(Vatican Radio)  Pope Francis granted an interview with the Italian newspaper, La Repubblica, published Thursday morning, in which he spoke about why he always celebrates the Mass of the Lord’s Supper with prisoners and about the current “terrible world war being fought piecemeal”.

This year, the Holy Father celebrates the Mass of the Lord’s Supper on Holy Thursday at the Paliano Detention Centre, near Rome, where he will once again wash the feet of prisoners on the margins of society.

Listen to Devin Watkins’ report:



The Pope said his decision to continue to celebrate the In Coena Domini Mass with prisoners “is a duty which comes from my heart.”

“The Gospel passage of the last judgment says, ‘I was a prisoner and you visited me’. This is Jesus’ task for each of us, but especially for the bishop who is the father of all.”

Example of Cardinal Agostino Casaroli

When asked who had taught him this lesson, Pope Francis cited the example of the late Cardinal Agostino Casaroli.

He said that even when he was Vatican Secretary of State, Cardinal Casaroli continued to carry out his pastoral activity at Rome’s youth detention facility, Casal del Marmo, unbeknownst to those to whom he was ministering.

“Every Saturday evening he would disappear: ‘He’s resting’, they would say. He would take the bus, with his work briefcase, and would stay to confess young people and play with them. They called him ‘Don Agostino’; they didn’t really know who he was. When John XXIII received him after his first visit to Eastern Europe during his diplomatic mission at the height of the Cold War, he asked him at the end of their meeting: ‘Tell me, do you still visit those young people?’ ‘Yes, Holy Father.’ ‘I ask you this favor, never abandon them.’”

The Holy Father went on to say, “At times, a certain hypocrisy pushes us to see prisoners only as people who have messed up, for whom the only path is prison. But, we all have the possibility to make mistakes.”

World must stop lords of war

Turning to the theme of war and violence, Pope Francis said, “I think today sin is manifested with all its destructive force in war, in different forms of violence and mistreatment, and in the rejection of the most fragile.”

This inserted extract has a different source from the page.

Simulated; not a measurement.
{"step": "Nb(CH3)2Cl2* → Nb(CH3)Cl2* + CH3*", "face": "NbSi₂(10-12)", "about": "Part of a network of reactions for the thermal atomic layer deposition of NbSi2 on itself. The slab was cut from the crystal at rev-vdW-DF2's lattice (a = 4.810, c = 6.607 Å), and is 7.6 Å thick, with its lowest 52% of atoms held and Si outermost. In rev-vdW-DF2 it had the lowest surface energy, by only 1 to 3%, of 24 endings of 6 low-index faces that aren't polar, each in its smallest cell, at chemical potentials midway between those of the film's equilibria with its two neighbouring solids. In rev-vdW-DF2's tests of this slab with Cl, CO and an adatom, a finer k-mesh than the energies' moved an energy of adsorption by up to 0.006 eV (0.5%), a wider cell (where the site was the same) by 0.01 eV (1.0%), and more held layers by 0.03 eV (2.5%), where the percentages are of those energies' mean size.", "method": "Plane-wave PAW DFT in our DFT code. rev-vdW-DF2 made the structures and vibrations, from starts that learned potentials proposed, and r²SCAN+rVV10, optB88-vdW and RPBE are single points on those structures. optB88-vdW is close kin to rev-vdW-DF2, so their agreement shows little, and RPBE has no dispersion, so it binds large fragments too weakly. A star marks what is adsorbed. Each fragment is alone in its cell on a clean face, where a film that grows is crowded and rough. Energies are electronic, with no zero-point energy unless they say so. The slab is Nb27Si60, with its lowest 45 atoms held, in a cell of 1.53 nm² by 25 Å, with a dipole correction. Its k-mesh is 2×2 shifted for structures and 3×3 shifted for energies, which are extrapolated from a Gaussian smearing of 0.2 eV. Each energy had a search for lower electronic states. rev-vdW-DF2's also tested for a magnet, and the other methods have spin only where it found one. Reactants and products are each at their lowest found, and apart, from runs that aren't among those timed here. Atoms count as bonded within 1.22 times the sum of their covalent radii plus 0.1 Å, and hollows of different stacking aren't told apart.", "search": "The learned potential PET-MAD began 18 scans and 40 guesses with the bonds half made, and refined the lowest, which it also tried at 24 other places. Another learned potential climbed from 32 copies of the lowest tops. A second search began from a low pose of Nb(CH3)2Cl2* that DFT had relaxed, and DFT also tried pulling that apart. DFT tried 5 of the lowest paths, and a lower one may exist. Moves between sites and conformers are taken to be faster than the step. One calculator jumped between all these structures, which is the likely cause of any warning on its trajectory's energy.", "known_errors": ["Against 15 barriers of small molecules on Ru, Rh, Ir and NiAl, derived from measurements (three are those of functionals that match molecular beams, one of them RPBE), the mean absolute error was 0.41 eV (46% of the mean size) in rev-vdW-DF2, 0.50 (55%) in r²SCAN+rVV10, 0.35 (39%) in optB88-vdW and 0.16 (18%) in RPBE. On average rev-vdW-DF2 put the 7 from the gas 0.56 eV (77%) too low, the 5 splittings on the surface 0.29 eV (31%) too low and the 3 recombinations 0.28 eV (22%) too high. In rev-vdW-DF2, 29 differences between them of over 0.2 eV (0.87 on average) were 58% off, and 86% had the right sign. So rev-vdW-DF2 missed our pass mark (0.2 eV and 25%, with differences under 50% off and 85% right in sign). RPBE met it. Trends between faces are barely tested. No measured case had a halogen, a precursor or a large ligand, or was on Mo or a silicide.", "In all 26 whole reactions that were checked against tabulated enthalpies (of metal halides, carbonyls and RuO₄), all four methods put the way from the gaseous precursor to the film too far uphill, by a mean 1.6 to 1.9 eV a molecule (47% to 57% of the mean size). Their spread doesn't show this error, and how it's shared among the steps is unknown.", "A random 162 steps were searched again on PET-MAD alone, about three times as hard and from another seed. In rev-vdW-DF2 its top was over 0.1 eV lower (about 14% of a typical barrier) in 24, and that much higher in 11. Only 10 of the lower ones were converged saddles that lead to the products, and those were at most 0.5 eV lower.", "As a test of the program alone, VASP made r²SCAN+rVV10 single points on the same structures for 83 steps of smaller fragments without spin. Its barriers differed from our DFT code's by a mean 0.003 eV (0.5% of their mean size), and by at most 0.01."], "outcome": "On the lowest proposed path DFT couldn't converge this step's saddle, so the barrier is only an estimate, which may be too high or too low. The top is no stationary point: DFT relaxed it with its reacting coordinates held where PET-MAD's path was highest. It did converge a saddle there, at +0.01 eV from this top, but another bond parted or formed below it, or the surface changed. So this top may be another change's. On clean faces, in 52 hard steps whose saddle did converge, such tops missed it by a mean 0.08 eV (9% of their mean barrier) in rev-vdW-DF2, from 0.6 eV too low to 0.2 too high. Those with no saddle may do worse.", "top_above_the_reactants_eV": {"rev-vdW-DF2": 0.02, "r²SCAN+rVV10": 0.02, "optB88-vdW": 0.01, "RPBE": 0.01, "range": "0.01 eV, of values near zero (0.01 eV without RPBE)"}, "reaction_energy_eV": {"rev-vdW-DF2": -1.06, "r²SCAN+rVV10": -1.36, "optB88-vdW": -1.02, "RPBE": -1.37, "range": "0.35 eV, 29% of their mean size (0.34 eV without RPBE)", "signs": "agree"}, "rates": {"about": "By transition-state theory, at kT/h over the highest in free energy of the top and the two sides, with no tunnelling, diffusion or count of equivalent paths. Where two fragments meet, a constant is per site, and is to be multiplied by both coverages. The adsorbate's atoms vibrate harmonically on a rigid slab, with imaginary modes and those under 50 cm⁻¹ raised to that, which understates the entropy of what is loosely bound.", "°C": [200, 300, 400], "forward": {"rev-vdW-DF2_zero_point_change_to_the_top_eV": -0.01, "rev-vdW-DF2_prefactor_over_the_top_at_300_°C_per_s": "4.6e+12", "log10_rate_constant_per_s": {"rev-vdW-DF2": [12.5, 12.6, 12.6], "r²SCAN+rVV10": [12.5, 12.6, 12.6], "optB88-vdW": [12.7, 12.7, 12.7], "RPBE": [12.7, 12.7, 12.7], "range": [0.2, 0.1, 0.1], "range_without_RPBE": [0.2, 0.1, 0.1]}}, "backward": {"rev-vdW-DF2_zero_point_change_to_the_top_eV": 0.01, "rev-vdW-DF2_prefactor_over_the_top_at_300_°C_per_s": "3.0e+12", "log10_rate_constant_per_s": {"rev-vdW-DF2": [0.8, 2.9, 4.3], "r²SCAN+rVV10": [-2.4, 0.2, 2.1], "optB88-vdW": [1.5, 3.4, 4.8], "RPBE": [-2.3, 0.3, 2.1], "range": [3.9, 3.2, 2.7], "range_without_RPBE": [3.9, 3.2, 2.7]}}}, "in_rev-vdW-DF2": {"apart": {"Nb(CH3)2Cl2*": "Nb to 3 Nb and 3 Si; C to 1 Si; Cl to 1 Nb; Cl to 2 Nb", "Nb(CH3)Cl2*": "Nb to 2 Nb and 4 Si; C to 1 Nb; H to 1 Nb; Cl to 1 Nb", "CH3*": "C to 1 Nb and 1 Si; H to 1 Nb"}, "along_the_path": {"top": {"eV_against_the_top_on_the_structures_mesh": 0.0, "parting_Nb1–C2_Å": 2.94, "bonded": "Nb to 3 Nb and 3 Si; C to 1 Si; Cl to 1 Nb; Cl to 2 Nb"}}, "at_the_top": {"bonds_to_the_slab_Å": {"Nb1–Si(s)": [2.52, 2.65, 2.8], "Nb1–Nb(s)": [3.17, 3.17, 3.21], "C2–Si(s)": [1.94], "Cl10–Nb(s)": [2.59], "Cl11–Nb(s)": [2.49, 2.64]}, "own_bonds_Å": {"Nb1–C6": 2.24, "Nb1–Cl10": 2.54, "Nb1–Cl11": 2.53}, "bader_charge_e": -0.98, "bader_charges_e": {"Nb1": 1.27, "C2": -0.68, "C6": -0.39, "Cl10": -0.62, "Cl11": -0.64}, "work_function_eV": {"clean": 4.98, "with_it": 4.81}, "d_band_centre_of_the_bonded_atoms_when_clean_eV": 0.61, "largest_move_of_a_slab_atom_Å": 1.51, "wavenumbers_cm-1": "37 86 93 106 132 148 156 174 183 193 229 248 257 265 293 444 467 580 627 655 731 1135 1199 1360 1377 1389 1402 2910 2922 2983 3011 3012 3019", "structure_Å": "Nb1 0.00 0.00 0.80; C2 0.41 -2.61 2.09; H3 1.41 -3.01 2.30; H4 0.25 -1.75 2.75; H5 -0.37 -3.35 2.32; C6 -0.78 0.44 2.86; H7 -1.36 1.37 2.93; H8 0.03 0.48 3.60; H9 -1.46 -0.39 3.12; Cl10 2.31 -0.19 1.86; Cl11 -0.26 2.51 0.58; Si(s) 0.48 -0.44 -1.92; Nb(s) 1.40 2.01 -1.21; Nb(s) -1.87 -1.67 -1.21; Nb(s) 2.70 -0.86 -0.61; Si(s) -2.46 0.49 -0.04; Si(s) 0.30 -2.41 0.16; Nb(s) -1.69 3.13 -1.55"}}, "notes": ["Another path has a saddle in rev-vdW-DF2, at +0.79 eV from this top."], "doubts": ["Some of these results are doubtful; see the notes after them."], "notes_on_the_results": {"doubts": ["Nb(CH3)2Cl2* moves an atom of the slab by 1.51 Å, so it doesn't simply lie on the face as that was cut.", "Nb(CH3)Cl2* moves distant atoms of the slab by up to 0.93 Å, so its energy may include a change of the face itself.", "The top moves an atom of the slab by 1.51 Å, so it doesn't simply lie on the face as that was cut."]}, "run_times": ["a search for a fragment's poses with the learned potential PET-MAD (98 atoms): 1,159 s on 16 vCPUs (Intel Xeon).", "a search for a step's saddles with the learned potential PET-MAD, 2 runs (98 atoms): 823 to 1,934 s each on 16 vCPUs (Intel Xeon).", "rev-vdW-DF2 search for a saddle and its ends in our DFT code, with the learned potential PET-MAD choosing the steps, 6 runs (98 atoms): 240 to 5,144 s each on 16 vCPUs (AMD EPYC, Intel Xeon).", "rev-vdW-DF2 relaxation of a slab in our DFT code (87 atoms): 33 s on 16 vCPUs (AMD EPYC).", "rev-vdW-DF2 single point on a slab in our DFT code, with a search for lower electronic states, 3 runs (87 to 98 atoms): 16 to 469 s each on 16 vCPUs (AMD EPYC, Intel Xeon).", "r²SCAN+rVV10 single point on a slab in our DFT code, with a search for lower electronic states, 2 runs (87 to 98 atoms): 89 to 140 s each on 16 vCPUs (AMD EPYC).", "optB88-vdW single point on a slab in our DFT code, with a search for lower electronic states, 2 runs (87 to 98 atoms): 48 to 59 s each on 16 vCPUs (AMD EPYC).", "RPBE single point on a slab in our DFT code, with a search for lower electronic states, 2 runs (87 to 98 atoms): 24 to 41 s each on 16 vCPUs (AMD EPYC).", "searches for saddles and their ends with a learned potential, and not DFT (98 atoms): 9 s on one shared H100.", "rev-vdW-DF2 force constants of an adsorbate by finite differences in our DFT code, 2 runs (98 atoms): 431 to 603 s each on 16 vCPUs (AMD EPYC)."]}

He said the last century “was devastated by two deadly world wars and knew the threat of nuclear war and a large number of other conflicts, while today, unfortunately, we are experiencing a terrible world war fought piecemeal.”

The Holy Father told his interviewer, “The world must stop the lords of war, because those who suffer most are the last and the helpless.”

“I always ask myself,” he said, “Does violence allow us to obtain long-lasting objectives? Are not the results only a further escalation of reprisals and a spiral of lethal conflicts, which benefit only ‘a few lords of war?’”

Pope Francis said, “Responding to violence with violence leads – in the best of cases – to forced migration and inhuman suffering… In the worst of cases, in can bring the physical and spiritual death of many people, if not of all.”

Prejudices close one to truth and freedom

In conclusion, the Pope returned to his evening visit to prisoners at the Paliano Detention Centre.

“When we remain closed in our own prejudices, when we are slaves to idols of a false well-being, when we move within ideological frames, or when we absolutize economic laws which crush people, in reality we are doing nothing other than remaining within the cramped cell walls of individualism and self-sufficiency, deprived of truth which generates freedom. And to point the finger against someone who has messed up cannot become an alibi for hiding one’s own contradictions.”